Come to find out, she has her very own cable reality show. How I came to find out was flipping channels this particular hung-over Saturday morning. Apparently, and it scares me to wonder how they would find this out, but she spends more time checking her Myspace than anyone else in the world. The world's number one biggest Myspace snoop. Some producer found this intriguing and gave her a reality show.

So it's a dating show where she pairs up a participant with another Myspace member based on their profiles. She says there's a magic number based on the output of a formula that inputs number of profile views, birthday, and number of profile friends. Then, if the date absolutely crashes, which they always do, the unlucky reject gets "deleted." Sure enough, Shaquela still smacked her mouth open and cleared her throat with "Umm" every single time she said anything.

I grew up in Mobile, Alabama where my father was an engineer for an oil company drilling in the Gulf of Mexico. When I was a freshman in high school he got transferred to the company's Fairbanks, Alaska sight. It felt like we were just working our way down the list of states in alphabetical order, moving every few years to make sure we spent time living in each an every one, right down to Wyoming. I can still sing the song my fifth grade teacher made us learn to remember the order.

I went to elementary and middle school with Shaquela. Then, sometime during the end of eight grade she got pregnant by a high school basketball player. Whether or not she had it taken care of, she came back to start ninth grade at the high school in August with the rest of us, and very much not pregnant. The prayer bulletin at Aunt's church said it was complications with the pregnancy that took her baby back up to heaven.

When the television show cut to the first commercial break, I shook myself out of my comatose disbelief and grabbed my cell phone to call Gabe. He was my only childhood friend from Mobile whose voice still recognized. We actually call one another to say happy birthday instead of just leaving a comment on Facebook. Every other three hundred sixty three days of the year we chat online. Unless it's a special occasion, such as needing bail money wired...or this one.

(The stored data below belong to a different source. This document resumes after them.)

SbAsTe3(001) surface (C2/m, #12), As-terminated, with Te beneath by r2SCAN+rVV10 → out-of-plane displacement of outer arsenic atoms (positive away from the slab centre) -0.23 Å
Ni3Ge(101) surface (I4/mmm, #139), terminated by half a plane of Ni, with Ni and Ge beneath by r2SCAN meta-GGA → out-of-plane displacement of outer nickel atoms (positive away from the slab centre) -0.22 Å
Pd5HgSe (P4/mmm), (001) surface, ending in half a plane of Se over 2 Pd by r2SCAN meta-GGA → out-of-plane displacement of outer selenium atoms (positive away from the slab centre) -0.28 Å
Sc6Sb5Se(010) surface (C2/m, #12), Sc2Sb2-terminated, with Sc2SbSe beneath by r2SCAN meta-GGA → out-of-plane displacement of outer scandium atoms (positive away from the slab centre) -0.28 Å, out-of-plane displacement of outer antimony atoms (positive away from the slab centre) 0.19 Å
CoAs2(100) surface (Pnnm, #58), As-terminated, with Co beneath by r2SCAN meta-GGA → out-of-plane displacement of outer arsenic atoms (positive away from the slab centre) 0.01 Å
AlCa3Sb3(101) surface (Pnma, #62), terminated by half a plane of Ca2Sb2, with Ca beneath by r2SCAN+rVV10 → out-of-plane displacement of outer calcium atoms (positive away from the slab centre) 0.01 Å, out-of-plane displacement of outer antimony atoms (positive away from the slab centre) -0.05 Å
Sr2InNbO6 (P21/c), (010) surface, ending in O over O by r2SCAN meta-GGA → out-of-plane displacement of outer oxygen atoms (positive away from the slab centre) -0.10 Å
V2SrO5(010) surface (Pmmn, #59), O-terminated, with V, O and SrO beneath by r2SCAN+U → out-of-plane displacement of outer oxygen atoms (positive away from the slab centre) 0.02 Å
FeK3O3(11-1) surface (C2/m, #12), K-terminated, with K2O beneath by r2SCAN+U → out-of-plane displacement of outer potassium atoms (positive away from the slab centre) -0.21 Å
La2Si3O9(100) surface (C2/m, #12), O-terminated, with LaO beneath by r2SCAN meta-GGA → out-of-plane displacement of outer oxygen atoms (positive away from the slab centre) 0.13 Å
SnVO5P(001) surface (P-1, #2), SnO-terminated, with O beneath by r2SCAN+U → out-of-plane displacement of outer tin atoms (positive away from the slab centre) -0.07 Å, out-of-plane displacement of outer oxygen atoms (positive away from the slab centre) 0.02 Å
La3AlCrS7 (P21), (100) surface, ending in La over LaS2 by r2SCAN meta-GGA → out-of-plane displacement of outer lanthanum atoms (positive away from the slab centre) -0.48 Å
V2Ca2BaO8(01-12) surface (R-3, #148), O-terminated, with Ca, O and V beneath by r2SCAN meta-GGA → out-of-plane displacement of outer oxygen atoms (positive away from the slab centre) 0.19 Å
Au2Y3(110) surface (P4/mbm, #127), terminated by half a plane of Y, with Y beneath by r2SCAN meta-GGA → out-of-plane displacement of outer yttrium atoms (positive away from the slab centre) -0.24 Å
MoGdO4Cl(110) surface (C2/m, #12), Cl-terminated, with O beneath by r2SCAN meta-GGA → out-of-plane displacement of outer chlorine atoms (positive away from the slab centre) 0.55 Å
Co2BiBP2O10(100) surface (P21/m, #11), terminated by B (out of BO2), with 2 O, 2 O (out of BO2) and O beneath by r2SCAN+U → out-of-plane displacement of outer boron atoms (positive away from the slab centre) -0.45 Å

Three rings and I was preparing in my head the message I would leave on his voicemail.

"Hey how's it going?" he answered, taking me by surprise.

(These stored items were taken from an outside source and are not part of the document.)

Simulation summary

Within r²SCAN+rVV10, interstitial gold in molybdenite (MoS2) (P63/mmc) is found to have a d_min(Au–S), q = +1 of 2.19 Å.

Simulation summary

Within optB88-vdW//rev-vdW-DF2, the reaction CHC(O)CHCCHC* → CCHCCHCO* + CH* on Ru(0001) (remark: the same calculation in rev-vdW-DF2 missed its lab check) is found to have a forward activation barrier from the adsorbed reactant of 0.30 eV.
Within r2SCAN+rVV10//rev-vdW-DF2, the reaction CNH2* → NH2* + C* on Al-terminated Al3Ti(110) (remark: the same calculation in rev-vdW-DF2 missed its lab check) is found to have a forward activation barrier from the adsorbed reactant of 0.99 eV.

β-Ge3N4 (P63/m), -2.4% biaxial strain in the (0001) plane | PBEsol (remark: without LO-TO splitting) | top zone-centre optical mode: 929 cm⁻¹; vs measured: unstrained Ge3N4 (Fd-3m): highest zone-centre phonon 854 cm⁻¹ (polycrystal, Raman)
SiGe3 (P-4m2), +2.4% biaxial strain in the (001) plane | HSE06 | theoretical lowest direct bandgap: 0.896 eV
Ba3ZrTi2O9 (Pmm2) | rigid-ion Morse (force field) (remark: doubtful) | average volume per atom: 13.5 Å³/atom
TiCoAl2 (I4/mmm) | PBE | average volume per atom: 13.9 Å³/atom
Cs2SnPbCl6 (P4/mmm), biaxially strained by -2% in the (001) plane | PBEsol | (001) out-of-plane strain: 0.620 %
Re3Ir5 (Pmm2) | MACE-MPA-0 (machine-learned potential) | ΔHf: -0.14 eV per atom
InAlO3 (R-3c) | MACE-MPA-0 (machine-learned potential) | G_VRH: 49.84 GPa | VRH Young's modulus: 136.6 GPa | C11: 288.2 GPa | C12: 233.2 GPa | C13: 80.21 GPa | C33: 262.4 GPa
Li4HfCO6 (C2) | r2SCAN | conduction-band effective mass: 1.56 mₑ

"You won't believe this. Turn your tv on Vh1"

I watched the rest of the episode with Gabe on the other line. The only time we spoke was during commercial breaks. I wanted to make fun of her like I would make fun of girls on Los Angeles's Angels and my roommates for watching it.

But this wasn't entertainment. It was tragedy. It was a grade-school classmate who at recess shared her fashion magazine she would buy each month with her petty change allowance her daddy gave her out of his disability check. She said after high school she wanted to go live with her cousin in the A-T-L and they were going to open up a boutique. She said if we were still her friends, she'd give us free clothes. I never flattered myself that she would give me free clothes, I wouldn't wear her ugly clothes anyhow. But even during commercial break, I couldn't bring myself to laugh like I would at the Los Angeles's Angels. This wasn't reality entertainment. This was exploitation.